LOS ANGELES (CBS) — The main suspect in the brutal beating of San Francisco Giants fan Bryan Stow outside Dodger Stadium took a lie detector test Wednesday to try to prove his innocence.

KNX 1070’s Claudia Peschuitta Reports

Giovanni Ramirez’s head attorney, Anthony Brooklier, spoke to reporters outside Parker Center, where their client was taken for the polygraph test.

Although his attorneys wouldn’t discuss the results of the test or the types of questions that were asked, they said they remain confident that Ramirez would be absolved.

“We think 100 percent our client is innocent,” Brooklier said. “He didn’t beat Bryan Stow and he wasn’t at Dodgers Stadium. He’s never been to Dodgers Stadium and he certainly wasn’t at Dodgers Stadium on March 31, 2011 on opening day.”

The test marks the second for 31-year-old Ramirez who took another lie detector test Tuesday night.

Ramirez has not been charged with the attack, but remains jailed for allegedly violating his parole.

Defense attorney Jose Romero added that the decision on whether to file charges likely won’t hinge on the results of the lie-detector test.

“Attaining freedom for Giovanni Ramirez or at least getting a DA reject from the DA’s office I don’t think is hinging on just pass or failure of a polygraph examination,” Romero said. “I think it’s a combination of all the evidence that our offices have been able to provide and put on the table. This is just a piece of the puzzle to paint the ultimate picture of freedom for our client.”

Ramirez was arrested May 22, in connection with the attack following the Dodgers’ victory over the Giants. Police said 42-year-old Stow was attacked solely because he was wearing Giants gear.

(©2011 CBS Local Media, a division of CBS Radio Inc. All Rights Reserved. This material may not be published, broadcast, rewritten, or redistributed. Wire services contributed to this report.)

Comments (13)
  1. shiggity says:

    Good luck on that other attempted murder charge in Nevada. He should be in jail just because of his bad tattoo work. Not sure why latinos settle for their homies to tat them up during a kick back.

  2. Rob says:

    Los Angeles is a crooked city, from the thugs that roam it, to the police and mayor!!!!!!

    1. jack says:

      move to Wyoming then, numb nut…

  3. kjbhvhgv says:

    No matter how these “experts” try to paint a polygraph as an accurate form of judicial process, it’s remains merely information which is interpreted by someone. I was accused by a “lie detector” expert for something which I did not do. A man licensed by the state of AZ to perform such analyses in court cases. “Lie detector”…what is this, the 1960s? How about actual police work here?
    PS: Anyone exclaiming something “should” create an accurate result is insinuating a possibility of failure.

    1. Ramirez is GUILTY says:

      Yes, but the fact that this was Ramirez’s SECOND polygraph can only lead one to assume that he failed the first one and are requesting another to try and redeem the first one. The fact that his lawyers aren’t discussing the results can also lead one to think he indeed failed.
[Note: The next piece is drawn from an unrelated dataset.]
Calculated properties

Fe4Co4Ni5 (space group I4/m) by MEAM (force field) (remark: without LO-TO splitting) => top zone-centre optical mode 291 1/cm
tetragonal Hf$_{5}$Te$_{4}$ (space group I4/m), $\mathrm{Sb_{Hf}}$ defect (12-fold site), substituted fraction x = 1/15 by SOGGA => electronic density of states near the Fermi level (within about 0.4 eV) 0.507 states/eV per atom
orthorhombic Pb$_{4}$CdTe$_{2}$S$_{3}$ (space group Immm) by DFT-HSE06 => calculated bandgap 0.8 eV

If he passed, wouldn’t his lawyer want to make sure the media knew that?

      1. duh says:

        You might be reading way too much into this, as your argument could go both ways. The fact is, his attorneys are negotiating with the DA’s office, NOT the public or the media. They actually have a vested interest in balancing public pressure and confidentiality to respectively keep the DA’s office honest and talking to them at the same time.

        I don’t care either way. I want the CORRECT person brought in and convicted, not just anyone who can make this huge and costly investigation look worthwhile for a few weeks. He’s on a no-bail probation hold, so the DA doesn’t have to make any quick decisions. They can hold him even if they determine they couldn’t charge him and be effective in court. They have us and the media where they want us right now. We have to play it there way for the meantime.

  4. mmk says:

    At least they dressed him in his favorite colors

  5. tom says:

    I ask myself why can’t Stow “friends” who where to scared to help him out identify if this is the guy. they obviously witness the fight.

    1. Ramirez is GUILTY says:

      tom, how do you know his friends or any other witness DIDN’T identify this guy? We certainly don’t know everything about this case that the investigators do; it would compromise the case against Mr. Ramirez.

      1. Loop Pool says:

        I am against prosecutors being able to hold cards close to their vest. They should have to come straight out and say why they think this is the man. A man has lost his freedom here and they are doing something that facilitates their ability to manufacture evidence as they go. At first it was “a parole officer thought he was suspicious because of altered tatoos, and that is just not enough. They put him on a parole hold at first, why not a new beef? They dont have evidence on this guy. There full of it.

  6. Loop Pool says:

    I find it very odd why both sides would agree not to make the lie detector test results public. I can only imagine that going into the test both sides were worried about the test being used against them and dedided that they didnt want to risk it. What a joke. If you are telling the truth, a lie detector test should not make you look guilty.